## EXERCISE REQUIREMENTS
Copy, exactly and without additions, every line in the records below from the one holding "- NaBaBSe3 (C2/m): r²SCAN+rVV10" through the one holding "- Sn2OClF (No.", both ends included.

## Collected data entries
DFT results

- Cs3O(NO2) (I4cm): r2SCAN electron effective mass 20.00 mₑ
- CoAu2(CN)8·8H2O (No. 2): r²SCAN+rVV10 electron effective mass 27.00 mₑ
- In3TlS5 (No. 12): r2SCAN electron effective mass 0.74 mₑ
- MnMg2GdH8 (No. 164): r2SCAN electron effective mass 0.60 mₑ
- C10H20N2O2 (No. 2): r²SCAN+rVV10 electron effective mass 21.00 mₑ
- RbCl3 (No. 62): r²SCAN+rVV10 electron effective mass 13.00 mₑ
- hexabromodisilane (No. 12): r²SCAN+rVV10 electron effective mass 1.00 mₑ
- Co2HAsO6 (No. 1): r²SCAN+U electron effective mass 25.00 mₑ
- C6H12Cl4N2O2Sn (No. 2): r²SCAN+rVV10 electron effective mass 3.80 mₑ
- NH6FeP2O6 (No. 186): r²SCAN+U+rVV10 electron effective mass 7.00 mₑ
- NaBaBSe3 (C2/m): r²SCAN+rVV10 electron effective mass 1.20 mₑ
- Ba4Gd2Cd3S10 (Cmc21): r²SCAN+rVV10 electron effective mass 0.56 mₑ
- potassium hexachloroniobate(IV) (No. 128): r²SCAN+rVV10 electron effective mass 3.00 mₑ
- C8H10N6O5 (No. 4): r²SCAN+rVV10 electron effective mass 22.00 mₑ
- Sn2OClF (No. 67): r2SCAN electron effective mass 0.36 mₑ
- VAlO3 (No. 11): r²SCAN+U electron effective mass 6.30 mₑ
DFT results

Compound & Space group & System & measured & Method & Remark & Result \\
\hline
monoclinic ScAl₇N₈ & #8 & - & - & PET-OMAD-S (machine-learned potential) & - & mean atomic volume 10.9 Å³ per atom \\
ZnCdPbO3 & P4mm & - & - & rev-vdW-DF2 & - & mean atomic volume 16.4 Å³ per atom \\
Hf2ZrTiO8 & P-42m & -1.5% biaxial strain in the (001) plane & - & GGA-PBEsol & - & energy relative to the unstrained structure 6.926 meV atom⁻¹; ⟨σ∥⟩ (tension positive) -7.098 GPa \\
SrAl2Si2 & P-3m1 & at 2 GPa & - & AM05 & - & electronic density of states near the Fermi level (within about 0.2 eV) 0.150 states/eV per atom \\
beta-BiI & - & - & band gap 0.09 eV (ARPES) & rev-vdW-DF2 & - & computed band gap Eg 0.66 eV \\
tetragonal Ca₂ZnMoO₆ & #87 & at the lattice parameters of Sr₂ZnMoO₆ & - & HSE06@PBE & - & computed smallest valence-to-conduction band gap at the same k-point 4.161 eV \\
tetragonal KInSn₂O₆ & #123 & P = 5 GPa & - & rSCAN & - & computed band gap Eg 0.46 eV \\
monoclinic Ni₄Hg₃Si₃ & #6 & - & - & SevenNet-0 (machine-learned potential) & doubtful: it relaxed to a cell whose proportions differ from the given one's by over 8%; without LO-TO splitting & highest-frequency Γ mode without LO–TO splitting 407 cm^-1 \\
orthorhombic InAl₂PAs₂ & #44 & +2.4% (010) biaxial strain, out-of-plane dimension fixed & - & PET-MAD-S 1.6 (machine-learned potential) & - & energy relative to the unstrained structure 13.32 meV atom⁻¹; ⟨σ∥⟩ (tension positive) 3.591 GPa \\
rhombohedral Sc₂GaAlN₄ & #160 & - & - & LDA & - & CBM effective mass 0.35 mₑ \\
GdCo9In4 & I4/mcm & - & - & PBE+U & - & mean atomic volume 15.4 Å³ per atom \\
trigonal In₂NP & #156 & (101̄0)-plane biaxial strain: -0.8% & - & PET-OMat-S (machine-learned potential) & - & mean atomic volume 20.8 Å³ per atom \\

## RESULT BELOW
- NaBaBSe3 (C2/m): r²SCAN+rVV10 electron effective mass 1.20 mₑ
- Ba4Gd2Cd3S10 (Cmc21): r²SCAN+rVV10 electron effective mass 0.56 mₑ
- potassium hexachloroniobate(IV) (No. 128): r²SCAN+rVV10 electron effective mass 3.00 mₑ
- C8H10N6O5 (No. 4): r²SCAN+rVV10 electron effective mass 22.00 mₑ
- Sn2OClF (No. 67): r2SCAN electron effective mass 0.36 mₑ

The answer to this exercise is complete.